For companies with an exclusive or monopolistic ability to make use of a given dataset, there is little cost to democratizing their data, as the barriers for entry into the industry are too high for most to overcome. However, there are also some downsides to data democratization within this context.
For problems like image recognition by neural networks, where large amounts of data and compute power are often required to achieve adequate results, data democratization may be less effective as only large organizations with gargantuan resources will be able to make adequate use of the data.
Another testament to the power of data democratization is provided by the ImageNet competition, which is widely recognized for having produced the first high-performing example of an end-to-end neural network trained on image data—a historic breakthrough. The winning team won by a large margin over the other teams using classical machine learning methods, and the results of that competition established the standard of using CNNs for image recognition tasks.
This breakthrough was considered by many to be among the most important breakthroughs in machine learning in the past 10 years and has led to a host of actual and potential business applications, from improved internet search results to self-driving cars to facial recognition for law enforcement purposes. By democratizing its data, the ImageNet competition was able to achieve superior results to what could have been achieved by simply handing its data over to large machine learning gatekeeper organizations like Google and Microsoft Research.
As another example, Airbnb, a platform for finding vacation rentals online that was founded in 2008, has made heavy use of data science and machine learning in its technology. As of 2017 its data science team consisted of nearly 100 people. Airbnb is an example of data democratization within an organization.
One of Airbnb’s beliefs was that every employee, not only engineers, should be empowered to involve data in their decisions. They separated their efforts in data democratization into three categories: data education, data access, and data tools. Their data tools included Dataportal, which made much of their internal data easily searchable by nontechnical employees.
Their data education efforts included Data University, consisting of over 30 internal college-style courses.
Roughly 10 percent of Airbnb employees had participated in at least one Data University course as of 2017, and it illustrates the fact that data democratization does not only involve making datasets publicly available, it also involves equipping more people with the tools necessary to manipulate data to achieve their goals and make more informed decisions.
Data democratization is not everywhere
It’s important to note that data democratization is not suitable in all cases or in all types of problems.

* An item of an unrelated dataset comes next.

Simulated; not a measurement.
{"formula": "HfF4", "space_group": "P4_2/m", "property": "orbital make-up of the electronic states", "method": {"name": "r²SCAN, with Löwdin's projections of the states", "program": "our DFT code", "known_error": "In our tests on 61 crystals, our DFT code and VASP agreed within 0.05 eV on a centre and 1 point on a share nine times in ten, but another choice of orbitals often changes a share by 10 to 60% of itself, and typically moves a centre by 0.1 eV, or by 0.3 for an early metal's d and 0.7 for a metal's p."}, "notes": ["Our DFT code projects the states on free atoms' orbitals, made orthogonal by Löwdin's method, and our own script averages over energy, so counts and shares are approximate.", "A shell's centre is the mean energy of the middle 80% of its filled states, over all its element's atoms, and its marks are the means around their 10% and 90% points. Its count includes its share of the bonds, so a formally empty shell has one too.", "What a shell has below the lowest energy that is counted, as in the 2s bands of N, O and F, is left out, so its count can be short.", "Energies are from the valence-band top, and states are counted down to −12 eV. A shell may have gaps between its marks, so its centre is a mean and needn't be a level. Weight in a distant band can pull a mark far out, and the centre too.", "The shares of the highest filled and the lowest empty state are means over any states that are degenerate with them. Those within 0.3 eV can differ, since a flatter band nearby can outweigh that state.", "The rest of the states lies in shells that aren't named, such as most elements' outer s, or in no orbital, as between the atoms. Most metals' empty p shells aren't projected on, so their neighbours' counts and shares take in part of that weight.", "These states are calculated without spin–orbit coupling, which would split Hf 5d.", "The remaining notes are on the crystal's structure and ground state.", "The gap of a halide in r²SCAN is typically 25 to 35% too narrow, by our tests."], "values": {"filled_shells": {"Hf 5d": {"electrons_per_atom": 1.4, "centre_eV": -3.6, "lower_mark_eV": -4.5, "upper_mark_eV": -2.0}, "F 2p": {"electrons_per_atom": 5.5, "centre_eV": -2.22, "lower_mark_eV": -4.2, "upper_mark_eV": -0.7}}, "shares_within_0.3_eV_of_the_valence_band_top_percent": {"F 2p": 99, "Hf 5d": 1, "the rest": 1}, "shares_within_0.3_eV_of_the_conduction_band_bottom_percent": {"Hf 5d": 91, "F 2p": 7, "the rest": 2}, "shares_of_the_highest_filled_state_percent": {"F 2p": 99, "Hf 5d": 1}, "shares_of_the_lowest_empty_state_percent": {"Hf 5d": 95, "F 2p": 4, "the rest": 1}}, "structure": {"cell": {"a": 7.867, "c": 7.681}, "sites": [["Hf", "8k", 0.1805, 0.3174, 0.2302], ["F", "4i", 0, 0.5, 0.2986], ["F", "4j", 0.1645, 0.4615, 0], ["F", "4j", 0.2084, 0.1717, 0], ["F", "4j", 0.3182, 0.8049, 0], ["F", "8k", 0.0597, 0.7885, 0.193], ["F", "8k", 0.2967, 0.5629, 0.2873]], "relaxed_in": "r²SCAN", "starting_structure": "a calculated one from the Materials Cloud three-dimensional crystals database, as copied in the data set Massive Atomic Diversity"}, "ground_state": {"method": "r²SCAN", "program": "our DFT code", "energy_above_hull_meV_per_atom": 0, "magnetic_order": "none"}, "run_times": {"this_property": ["Our DFT code, r²SCAN single point with density of states (40 atoms, 4×4×4 k-mesh, 392-point k-mesh for the density of states): 69 s on 16 vCPUs (AMD EPYC)."]}}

For example, government databases can involve classified information in a way that makes it illegal to share them publicly. Similarly, companies often have proprietary datasets that they cannot release publicly for fear that doing so will drive competition.
While it may often be in the interests of the greater good to share such data publicly and allow the company with the best model to win over, companies have a financial incentive to maximize profits and may not be interested in serving the greater good. Furthermore, sometimes the process of securing such proprietary datasets can be so expensive that the company or organization must reward itself for the effort by keeping its dataset secret.
High quality self-driving car datasets, for instance, can be expensive to obtain as they often need to be acquired from a real car driving on a real road. The self-driving car company, Cruise, for example, has gone so far as to manually drive Cruise-owned cars around the streets of San Francisco for the purposes of collecting a self-driving data set. Given the expense of obtaining such a data set and the fierce competition that characterizes the self-driving industry, it’s understandable the reasons why Cruise is, at least for now, keeping its data private.
Data democracy and data governance
In data analysis, analytics and machine learning, data governance is the management of data, including determining and ensuring its level of availability, its usability for its intended purpose, and its integrity or freedom from error.
Data democratization can play a critical role in data governance. By democratizing data and getting it in front of as many eyeballs as possible, one can catch errors in data and gain tips for improving its usability. Just as open-source code is often more reliable and preferable to use over closed source code, the open-source data yielded by data democratization will, in general, show superior qualities to closed source data held by gatekeepers.